Since its founding in 2021, crypto wallets associated with Huione and its independent merchants have received at least $11 billion, according to Elliptic, which offered that number as a conservative estimate.

“Not all of these transactions can be definitively linked to fraud or other illicit activity; however, the nature of the activity on Huione Guarantee suggests that the bulk of these payments relate to this,” the researchers wrote.

According to Elliptic, Tether’s stablecoin is one of the most popular payment options on the site, which also supports payment apps and bank transfers.

Huione Guarantee is one facet of the larger Huione Group, which operates a payments app called Huione Pay and has ties to the insurance, airline, and real estate industries across Southeast Asia. Elliptic also alleges that Huione executives have ties to Cambodia’s prime minister, Hun Manet.

In the six-page document, Elliptic researchers claim the supposedly “neutral” marketplace has developed into a den of crime. Because merchants run their own instant messaging app channels, Huione argues that it has no visibility into the “specific business of customers” or the nature of money flows on the platform.

Thus, Elliptic claims, Huione is turning a blind eye to any number of crimes allegedly going on, including merchants who “explicitly offer money laundering services,” “sexploitation” schemes, and malicious software.

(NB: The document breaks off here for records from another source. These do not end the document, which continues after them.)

Yb4Cu2Sn5 (space group Pmmn) | DFT (r2SCAN) | nearest neighbours (Cu–Sn): 2.65 Å | nearest neighbours (Yb–Cu): 3.08 Å | nearest neighbours (Yb–Sn): 3.18 Å
CaMg2Cl6·12H2O (space group R-3) | r²SCAN+rVV10 | quadrupole coupling size (Mg): 0.492 MHz | highest NQR line (Mg): 0.148 MHz | field gradient Vzz (Cl): -1.51 ×10²¹ V/m² | field gradient's asymmetry (Cl): 0.30 | quadrupole coupling size (Cl): 2.97 MHz | highest NQR line (Cl): 1.51 MHz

Calculated properties

Compound & Space group & Case & Method & Remark & Volume per atom [Å³ per atom] & experiment \\
\hline
EuMnO2 & R-3m, no. 166 & (0001) plane strained biaxially by -1% & GGA-PBE & not the ground state & 13.4 & - \\
GaAl6As6Bi & R3m, no. 160 & - & GGA-PBE & - & 24.8 & - \\
Au6SnGe & Pmm2 & -2.4% biaxial strain in the (001) plane & GGA-PBE & - & 18.8 & - \\
SrHfO3 & Pnma & +2.4% biaxial strain in the (001) plane & GGA-PBEsol & - & 13.9 & - \\
SnGe & I-4m2, no. 119 & - & GFN1-xTB (tight binding) & - & 20.0 & - \\
SnMgO2 & P4mm, no. 99 & at a pressure of 8 GPa & DFT-LDA & - & 13.6 & - \\
ε-Fe & - & - & PET-OMat-S (machine-learned potential) & - & 10.2 & Fe (Im-3m): volume 11.64 Å³/atom (10 K, diffraction) \\
Pb2STe & C2/m & C2/m order & SevenNet-0 (machine-learned potential) & - & 31.2 & - \\
tetragonal PtS & - & (100) plane strained biaxially by +1% & PET-OMAD-S (machine-learned potential) & - & 18.5 & unstrained PtS (P42/mmc): volume 18.36 Å³/atom (diffraction) \\
Sn4GeS3Te2 & Cm, no. 8 & [010] axis strained uniaxially by +1.5% & GGA-PBEsol & - & 25.7 & - \\
CaTiO2F2 & R3m, no. 160 & - & revPBE & - & 12.2 & - \\
Lu & P63/mmc & - & r²SCAN & - & 29.0 & volume 29.69 Å³/atom (diffraction) \\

Several screenshots of alleged conversations between merchants and clients show people willing to launder proceeds from “pig butchering” scams, an increasingly common investment fraud scheme involving social engineering to steal funds from victims.

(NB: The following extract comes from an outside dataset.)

With DFT (r2SCAN), we obtain for SrRu2As2 [I4/mmm] a unit-cell parameter a of 4.167 Å and a unit cell dimension c of 11.436 Å. Experimentally, it has a = 4.171, c = 11.184 Å (ThCr2Si2-type tetragonal, powder XRD).

Calculations on an inhibitor layer of isopropanol (bound by iPrOH → C3H7O* + ½ H2) on bare TiN(100) (1.78 nm² cell) with rev-vdW-DF2//r²SCAN+rVV10 (remark: r2SCAN+rVV10 missed its lab check on layers' densities and losses; its electronic state is in doubt) yield a reaction energy per added molecule from 3.4 to 3.9 per nm² of -1.37 eV, a reaction energy per added molecule from 3.9 to 4.5 per nm² of -1.22 eV, a reaction energy per added molecule from 4.5 to 5 per nm² of -0.90 eV and a reaction energy per added molecule from 5 to 5.6 per nm² of 0.35 eV.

Other advertisements shown in the report include electric shock collars used to entrap exploited workers trapped in “scam compounds” in countries like Myanmar, Laos, and Cambodia. The United States Institute of Peace has found that industrial-scale scam compounds that rely on forced labor are “rapidly spreading” across Asia.

Although censorship-resistant blockchain networks help facilitate global crime, Elliptic researchers note that “investigators and compliance teams are able to proactively detect and disrupt USDT payments by using blockchain analytics.”

The firm said it has identified and labeled “hundreds of cryptocurrency addresses” controlled by Huione companies, meaning “exchanges and other businesses receiving cryptoassets can screen these transactions … to ensure that these funds cannot be laundered further.”